Other pluses of unions include workplace safety, health and social benefits that they can win from employers through collective bargaining and the threat of strikes. I'm certainly for such health and safety measures, but for most of them they are better realized through passage of broader laws applying to all, instead of individually won through unions with the most leverage for their limited set of workers. Thus we have OSHA, or the Workmen's Compensation Act, and even the Minimum Wage Act and can go further along this route.

On the downside unions can severely distort free market efficiencies, hurt consumers who are forced to pay higher prices, and reduce the international competitiveness of US goods and services. Unions are at least as much to blame as the management for the woes of the Detroit Big Three automakers.

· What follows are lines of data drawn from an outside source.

DFT results

Crystal  Space group  System  Method  Remark  Result
SrCaGe  P4/nmm  (100) surface, 22.0 Å film  DFT (r2SCAN)  -  average nearest-neighbor distance 3.023 Å; z_max − z_min of the slab's atomic positions 20.52 Å; minimum atomic pair distance r_min 2.866 Å
Ti2Rh4Ni2B  I4/mmm  (101)-oriented surface, 4.4 Å film  DFT (r2SCAN)  -  average nearest-neighbor distance 2.103 Å; z_max − z_min of the slab's atomic positions 2.285 Å; minimum atomic pair distance r_min 1.916 Å
PtBiS  P213  (001) surface, 6.3 Å film  DFT (r2SCAN)  -  average nearest-neighbor distance 2.479 Å; z_max − z_min of the slab's atomic positions 5.009 Å; minimum atomic pair distance r_min 2.323 Å
Cd4HgO5  C2/m  (100) surface, 9.6 Å film  DFT (r2SCAN)  -  average nearest-neighbor distance 2.177 Å; z_max − z_min of the slab's atomic positions 8.456 Å; minimum atomic pair distance r_min 2.075 Å
Sr2In3Bi2  C2/m  (100)-oriented surface, 16.8 Å film  DFT (r2SCAN)  -  average nearest-neighbor distance 3.184 Å; z_max − z_min of the slab's atomic positions 15.14 Å; minimum atomic pair distance r_min 2.924 Å
Rh  -  (0001) film, about 13 Å thick, with Pd for the outermost Rh  DFT (PBEsol)  -  average nearest-neighbor distance 2.655 Å; vertical distance between the top and bottom atoms 11.02 Å; distance from a substituted site to the nearest host atom in the film 2.731 Å
Ga6P5As  P31m  (10-10)-oriented surface, 17.4 Å film  hybrid DFT (HSE06)  -  average nearest-neighbor distance 2.352 Å; z_max − z_min of the slab's atomic positions 15.88 Å; minimum atomic pair distance r_min 2.294 Å
Nb2WS5Se  Cm  two-dimensional (2D) nanosheet, 2 layers  r²SCAN+D3(BJ)  -  average nearest-neighbor distance 2.438 Å; vertical distance between the top and bottom atoms 9.407 Å; average layer-to-layer distance 6.141 Å
MnFeCoNi  P3m1  (11-20) surface, 3.7 Å film  DFT (PBEsol)  doubtful: the cells may differ in a second way, such as a distortion that only some of them made, so their differences needn't come from the stated change  average nearest-neighbor distance 2.348 Å; z_max − z_min of the slab's atomic positions 3.075 Å
U2Ni3Al  P6_3/mmc  (10-10)-oriented surface, 13.4 Å film  DFT (PBEsol)  -  average nearest-neighbor distance 2.478 Å; z_max − z_min of the slab's atomic positions 11.92 Å; minimum atomic pair distance r_min 2.362 Å
NiCu3Al6  P3m1  (11-20) surface, 4.1 Å film  DFT (r2SCAN)  -  average nearest-neighbor distance 2.441 Å; z_max − z_min of the slab's atomic positions 2.207 Å; minimum atomic pair distance r_min 2.399 Å
BaAg2GeS4  I222  (100) surface, 10.0 Å film  hybrid DFT (HSE06)  doubtful: a label or description may not fit the structure that was computed  average nearest-neighbor distance 2.425 Å; z_max − z_min of the slab's atomic positions 9.560 Å; minimum atomic pair distance r_min 2.214 Å
YAgSe2  P2_12_12_1  (001)-oriented surface, 13.6 Å film  hybrid DFT (HSE06)  -  average nearest-neighbor distance 2.657 Å; z_max − z_min of the slab's atomic positions 13.36 Å; minimum atomic pair distance r_min 2.522 Å
Fe2Co  -  (001) film, about 12 Å thick ({110} on the underlying cubic axes), with Ru for the outermost Fe  DFT (PBEsol)  -  average nearest-neighbor distance 2.409 Å; vertical distance between the top and bottom atoms 10.15 Å; distance from a substituted site to the nearest host atom in the film 2.540 Å
NbSe2Cl2  P-1  sheet, 2 layers  HSE06+D3  -  average nearest-neighbor distance 2.457 Å; vertical distance between the top and bottom atoms 11.05 Å; average layer-to-layer distance 6.714 Å
Sc4IrCu2Al  R-3m  (10-10) surface, 6.6 Å film  DFT (r2SCAN)  -  average nearest-neighbor distance 2.651 Å; z_max − z_min of the slab's atomic positions 5.390 Å; minimum atomic pair distance r_min 2.488 Å
Na5InO4  Pmmn  (010)-oriented surface, 7.6 Å film  hybrid DFT (HSE06)  -  average nearest-neighbor distance 2.142 Å; z_max − z_min of the slab's atomic positions 6.995 Å; minimum atomic pair distance r_min 2.034 Å
Pb3SSeTe  C2/m  (100)-oriented surface, 6.5 Å film  hybrid DFT (HSE06)  -  average nearest-neighbor distance 2.804 Å; z_max − z_min of the slab's atomic positions 4.665 Å; minimum atomic pair distance r_min 2.527 Å
TaCo4Ga3  I4/mmm  (100)-oriented surface, 10.2 Å film  DFT (r2SCAN)  -  average nearest-neighbor distance 2.477 Å; z_max − z_min of the slab's atomic positions 8.523 Å; minimum atomic pair distance r_min 2.422 Å
Co2AgAl  P-6m2  (11-20)-oriented surface, 4.0 Å film  DFT (r2SCAN)  -  average nearest-neighbor distance 2.467 Å; z_max − z_min of the slab's atomic positions 2.903 Å; minimum atomic pair distance r_min 2.261 Å
In2Ga2S3Se  Cm  two-dimensional (2D) nanosheet, 2 layers  HSE06+D3  -  average nearest-neighbor distance 2.387 Å; vertical distance between the top and bottom atoms 13.27 Å; average layer-to-layer distance 8.258 Å
BaCuGa2  Cmcm  (001)-oriented surface, 3.5 Å film  DFT (r2SCAN)  -  average nearest-neighbor distance 2.669 Å; z_max − z_min of the slab's atomic positions 2.449 Å; minimum atomic pair distance r_min 2.449 Å
Fe2Pt  I4_1/amd  (001)-oriented surface, 11.3 Å film  DFT (PBEsol)  -  average nearest-neighbor distance 2.542 Å; z_max − z_min of the slab's atomic positions 9.254 Å; minimum atomic pair distance r_min 2.489 Å
WRh5  P-62m  (10-10)-oriented surface, 8.1 Å film  DFT (r2SCAN)  -  average nearest-neighbor distance 2.616 Å; z_max − z_min of the slab's atomic positions 6.699 Å; minimum atomic pair distance r_min 2.589 Å
K2NaGaAs2  -  (010) slab, about 7 Å thick, with Rb for the outermost K  DFT (PBEsol)  -  average nearest-neighbor distance 2.870 Å; vertical distance between the top and bottom atoms 5.348 Å; distance from a substituted site to the nearest host atom in the film 3.318 Å
SrIr2In2  I4/mmm  (100)-oriented surface, 4.5 Å film  DFT (r2SCAN)  -  average nearest-neighbor distance 2.652 Å; z_max − z_min of the slab's atomic positions 2.462 Å; minimum atomic pair distance r_min 2.392 Å
Tl2Cu2HfS4  C2/m  (010)-oriented surface, 7.4 Å film  DFT (r2SCAN)  -  average nearest-neighbor distance 2.447 Å; z_max − z_min of the slab's atomic positions 6.534 Å; minimum atomic pair distance r_min 2.230 Å
GaAlTe3  Cc  (010)-oriented surface, 12.6 Å film  hybrid DFT (HSE06)  -  average nearest-neighbor distance 2.577 Å; z_max − z_min of the slab's atomic positions 11.12 Å; minimum atomic pair distance r_min 2.515 Å
MnCoB2  Pmc21  (010) surface, 7.9 Å film  DFT (r2SCAN)  -  average nearest-neighbor distance 1.911 Å; z_max − z_min of the slab's atomic positions 6.879 Å; minimum atomic pair distance r_min 1.638 Å
CaCuSb  P6_3/mmc  (11-20)-oriented surface, 6.6 Å film  DFT (r2SCAN)  -  average nearest-neighbor distance 2.693 Å; z_max − z_min of the slab's atomic positions 4.808 Å; minimum atomic pair distance r_min 2.476 Å
RbDyO2  R-3m  (11-20)-oriented surface, 3.5 Å film  DFT (PBEsol)  -  average nearest-neighbor distance 2.259 Å; z_max − z_min of the slab's atomic positions 2.223 Å; minimum atomic pair distance r_min 2.082 Å
Ge3Si2C  P3m1  (11-20)-oriented surface, 7.3 Å film  DFT (r2SCAN)  -  average nearest-neighbor distance 2.159 Å; z_max − z_min of the slab's atomic positions 6.808 Å; minimum atomic pair distance r_min 1.857 Å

Wal-Mart opposes unionization (hopefully with entirely legal means) at a high cost to its image and political capital because it understands the threat to its competitive position.
Then there are illegal strikes like the 1981 Air Traffic Controllers strike, the 2005 New York city transit strike and fake "sickouts" by pilots and other airline staff. Except for the controllers whom Reagan rightly fired, the workers get away with holding the public to ransom and breaking laws aimed at protecting essential services. These, and even the legal 2008 American Axle strike where a few UAW workers crashed GM production seem like acts of collective extortion rather than collective bargaining.
Still, in a free society and functioning democracy I realize the need to allow the creation and existence of unions, even if (like trial lawyers) they do more harm than good. Only they should be created where workers exercise genuine free choice through vote by secret ballot, not through the charade of a deceptively named law.